▸ HOW TO COMPLETE THIS TASK: According to the blog post on the rise of NoSQL, what kind of data model leads to better application development productivity?

▸ SELECTED TEXT:
Mistakes are proof that you are trying: 2016

Monday, June 27, 2016

Rise of NoSQL

In the age of digital transformation, there has been a proliferation of social media, mobile, cloud, IoT (Internet of Things) in last couple of years. People and businesses are using these mediums/technologies with others/customers to drive their business and stay connected. These technologies are always available, deliver high customer experience and support large number of concurrent users. Users perform billions of interaction on these platforms thereby generating humongous data. This data is usually unstructured and heterogeneous in nature.

The earlier Database systems aka RDBMS are finding it difficult to store and process such large amounts of heterogeneous data as businesses want (near) real time data management which heightens the level of scalability and speed requirements. This is where users/organization are turning to NoSQL databases as they provide:

Better application development productivity through more flexible data model
Greater ability to scale dynamically to support more users and data
Improved performance to satisfy expectations of users wanting highly responsive applications and to allow more complex processing of data

What is NoSQL?

▸ RAW DATA:

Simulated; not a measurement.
{"formula": "V2MoRh", "space_group": "Cmcm", "property": "magnetocrystalline anisotropy and orbital moments", "method": {"name": "r²SCAN with spin–orbit coupling, by second variation with a local stand-in for r²SCAN's exchange–correlation kernel in the spins' response", "program": "dft", "known_error": "On 20 ferromagnetic metals in our tests, given their measured structures and orders, it had the measured easy direction for 15 and the anisotropy constant within a factor of two for 10, but another order can reverse its sign."}, "notes": ["Orbital moments are means over a site's atoms, within atomic spheres, in second variation, and positive where parallel to the atom's spin.", "The finest k-mesh has 3,528 points, with 72 empty bands and a smearing of 0.1 eV.", "The anisotropy is for 0 K, and includes the dipolar energy. We haven't tested the orbital moments against measurements.", "The remaining notes are on the crystal's structure and ground state.", "r²SCAN can give a metal moments that are too large, or that the real one lacks, and can choose the wrong order."], "caution": "Some of these results are doubtful; see the notes after them.", "values": {"anisotropy_constant_MJ_per_m3": 0.18, "anisotropy_energy_meV_per_magnetic_atom": 0.021, "easy_axis": "b", "hard_axis": "c", "direction_is_clear_of_the_k_point_error": true, "spin_magnetisation_T": 0.2, "orbital_moments_μB": {"spins along b": {"V": -0.004, "Mo": -0.002, "Rh": -0.006}, "spins along a": {"V": -0.002, "Mo": -0.003, "Rh": 0.0}}}, "structure": {"cell": {"a": 6.105, "b": 8.588, "c": 4.241}, "sites": [["V", "8g", 0.2418, 0.1236, 0.25], ["Mo", "4c", 0, 0.8698, 0.25], ["Rh", "4c", 0, 0.3843, 0.25]], "relaxed_in": "r²SCAN", "starting_structure": "a calculated one from the Open Quantum Materials Database"}, "ground_state": {"method": "r²SCAN", "program": "dft", "energy_above_hull_meV_per_atom": 30, "magnetic_order": "ferrimagnetic"}, "notes_on_the_results": {"notes": ["In the calculated order, spins are opposed in all of the Mo–V pairs at 2.58 Å and in all at 2.63 Å. The real crystal's pattern can be another.", "Spin–orbit coupling is added to the collinear state by second variation. In r²SCAN the spin moments within atomic spheres are V 0.57, Mo −0.32, Rh 0.09 μB. The magnetic atoms are taken to be those of V and Mo.", "The easiest direction is b. Spins along a cost 0.0206 meV per magnetic atom more, and along c, the hardest, 0.0297. The barrier between the first two is K = 0.178 MJ/m³, to within about 0.033 from the k-points and their smearing.", "In meV per magnetic atom, the energy along a less that along b is made of +0.0204 from spin–orbit coupling in second variation and +0.0002 from the dipolar fields of every atom's moment (without a sample's shape). Half the change in each element's spin–orbit energy is V +0.0023, Mo +0.0042, Rh +0.0141. That splits what two elements cause together equally between them, and would add up to the first part if second order were exact.", "The anisotropy field 2|K|/M would be 2.28 T and the hardness 2.41, but no field, magnetic hardness or energy product is given as a value where μ₀M is under 0.2 T.", "The DFT code's own check of how the spins respond is poor here, so second variation may be far off a self-consistent result."]}, "run_times": {"this_property": ["r²SCAN single point with force-theorem magnetic anisotropy, 2 runs (8 atoms, 441 k-points, spin-polarised): 33 s and 84 s (3,528-point k-mesh for the non-self-consistent bands) on 16 vCPUs (AMD EPYC).", "pymatgen, Ewald sums of magnetic dipoles: 2 s on 4 vCPUs (Intel Xeon).", "Together these used 31 vCPU-minutes."]}}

▸ TASK SOLUTION: A more flexible data model.